Retired tennis champion Billie Jean King on Monday said individual athletes should decide whether to compete in the 2014 Winter Olympics that will take place in Sochi, Russia, early next year.
“The athletes who have the most to derive from it and the least to derive from it if they don’t go, I think they should get the vote,” she said in response to a Washington Blade question about the issue on a conference call during which she discussed an episode of the PBS series “American Masters” that profiles her that debuts on the network Sept. 10. “This is the Olympics. This is about the athletes and the fans, so it’s a really hard call.”
King, who came out as a lesbian in 1981 after her relationship with her secretary became public, spoke about calls to boycott the Sochi games as outrage over a law that bans gay propaganda to minors in Russia and the country’s overall LGBT rights record continues to grow.
Russian chess champion Gary Kasparov and gay playwright Harvey Fierstein are among those who have called for a boycott of the Sochi games. Author Dan Savage, LGBT rights advocate Cleve Jones and others have called for a boycott of Russian vodka.
Gay Olympic diver Greg Louganis, who was unable to compete in the 1980 Summer Olympics in Moscow because then-President Jimmy Carter boycotted them over the Soviet Union’s invasion of Afghanistan the year before, publicly opposes any boycott of the Sochi games. Retired tennis champion Martina Navratilova and President Obama are among those who have taken a similar position.
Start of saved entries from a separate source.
According to ML-r2SCAN with HSE06 band edges, a tin-on-yttrium substitution (SnY) in yttrium trifluoride (YF₃) (P6₃/m) (Δμ at the growth limit of lowest defect ΔHf) (remark: further charges may be stable) has a midgap formation energy of 0.9 eV.
According to ML-r2SCAN+rVV10, NaYb₂Zn₄Bi₆ (P4/mmm) has a shear elastic modulus of 19 GPa.
According to ML-r2SCAN with HSE06's shift, amorphous Hf₀.₅₇Si₀.₄₃O₂ (remark: a learned potential made the glass; this method failed a lab check) has a predicted band gap energy by the Tauc method of 5.9 eV.
According to ML-r2SCAN+D3, amorphous Ge26Al10Se64 (remark: a learned potential made the glass) has a formation energy of -0.3 eV/atom.
According to ML-DFT (r2SCAN), YGa₂ on InP(100) has an energy per unit interface area of -0.2 J m-2.
At the ML-r2SCAN+rVV10 with HSE06 band edges level, the SrMg(110) (Pm3̄m)/CuAlTe₂(103) (I4̄2d) contact, fit 4 (remark: this method failed a lab check) shows an Ec − EF at the interface of 1.0 eV.
At the ML-hybrid DFT (HSE06) level, the (111̄) face of LaCuSeS (P2₁/c) (from the bulk band edges) shows a valence band maximum below the vacuum level of 5.2 eV.
According to an ML model of a dielectric-dependent hybrid with spin–orbit coupling, the β-In₀.₅Al₀.₅GaO₃/β-AlGaO₃ interface, strained to β-Al₂O₃ (001) (remark: this method failed a lab check) has a VBO (β-Al₀.₅In₀.₅GaO₃ − β-AlGaO₃) of 0.5 eV.
At the ML-DFT (r2SCAN) level, As and Si on each other's sites in LiGeSi3As4 (C2/m) (charge: 0) shows a close anti-site pair energy of 1.1 eV.
According to ML-r2SCAN+U+rVV10, a neutral chlorine vacancy (VCl) in Rb₃Ti₂Cl₉ (Cmc2₁) (in the chlorine-rich limit) has a formation energy of 3.4 eV.
At the ML-DFT (r2SCAN) level, Hf₄ZrC₄ (P2₁) shows a ρ(300 K) of 25 μΩ-cm.
According to ML-DFT (r2SCAN), the (112) face of K₃Ba₂Ca₂Bi₃F₂₀ (Cmm2) has a valence band maximum below the vacuum level of 6.8 eV.
According to ML-r2SCAN+rVV10 with HSE06 band edges, Pm-3m LaZn(110) on Fd-3m ZnAl2S4(110) (remark: this method failed a lab check) has an Ec − EF at the interface of 0.6 eV.
At the ML-DFT (r2SCAN) level, the (001) surface of PrMoO4Br (P-1) (from the bulk band edges) (remark: 4f levels left out) shows a valence band maximum below the vacuum level of 7.7 eV.
According to ML-HSE06 with spin–orbit coupling, AlAs0.3125P0.6875/In0.125Al0.8125Ga0.0625P on GaAs(001) (remark: this method failed a lab check) has a CBO (In₀.₁₂₅Al₀.₈₁₂₅Ga₀.₀₆₂₅P − AlAs₀.₃₁₂₅P₀.₆₈₇₅) of 0.0 eV.
At the ML-r2SCAN+rVV10 level, a film of NiSi(111) (Pnma) on Cu(110) (Fm3̄m), fit 3 (remark: this method failed a lab check) shows an interfacial work of separation of 3.5 J m-2.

Machine-learning estimates for possibly hypothetical materials (not calculations)

We ran ML-r2SCAN+U and HSE06 on Ga3CrO6 in R3m and found that its electronic permittivity is 3.90.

American runner Nick Symmonds earlier this month criticized Russia’s gay propaganda ban after he competed in the World Athletic Championships in the Russian capital. Figure skater Johnny Weir, whose husband is of Russian descent, told CBS News he is “not afraid of being arrested” while at the Olympics.
Swedish athletes Emma Green Tregaro and Mao Hjelmer painted their fingernails in rainbow colors as they competed in the World Athletic Championships. Green Tregaro wore red fingernail polish during an Aug. 17 high jump competition at the same event because Swedish athletic officials reportedly asked her to change their color.
Yelena Isinbayeva, a Russian Olympic pole vault championship, criticized Green Tregaro and Hjelmer during a press conference after she won her third title at the World Athletic Championships. She also defended the gay propaganda law that President Vladimir Putin signed in June.
“We are Russians,” Isinbayeva said. “Maybe we are different than European people, than other people from different lands. We have our law that everyone has to respect.”
Russian sprinter Kseniya Ryzhova last week dismissed suggestions she and teammate Tatyana Firova challenged the gay propaganda ban when they kissed on the medal podium after they won the women’s 4 x 400 meter rally at the World Athletic Championships.
“There was no hidden political motive,” Ryzhova said, as Reuters reported.
The International Olympic Committee has repeatedly said it has received assurances from the Kremlin that gay people would be welcome to attend the Sochi games, even though Russian officials have said they plan to enforce the gay propaganda ban during the Olympics. Russian LGBT rights advocates maintain a decree that Putin issued on Aug. 23 that bans demonstrations and other gatherings in Sochi between Jan. 9 and March 21 is designed to stop any protests against the law.
“There’s a part of me that says, ‘Let’s go, let’s play, but let’s give our thoughts,’” King said as she referred to Tommie Smith and John Carlos who raised their fists in the air as they stood on the medal podium at the 1968 Summer Olympics in Mexico City. “This could be an opportunity … you have to ask the athletes whatever they decide.”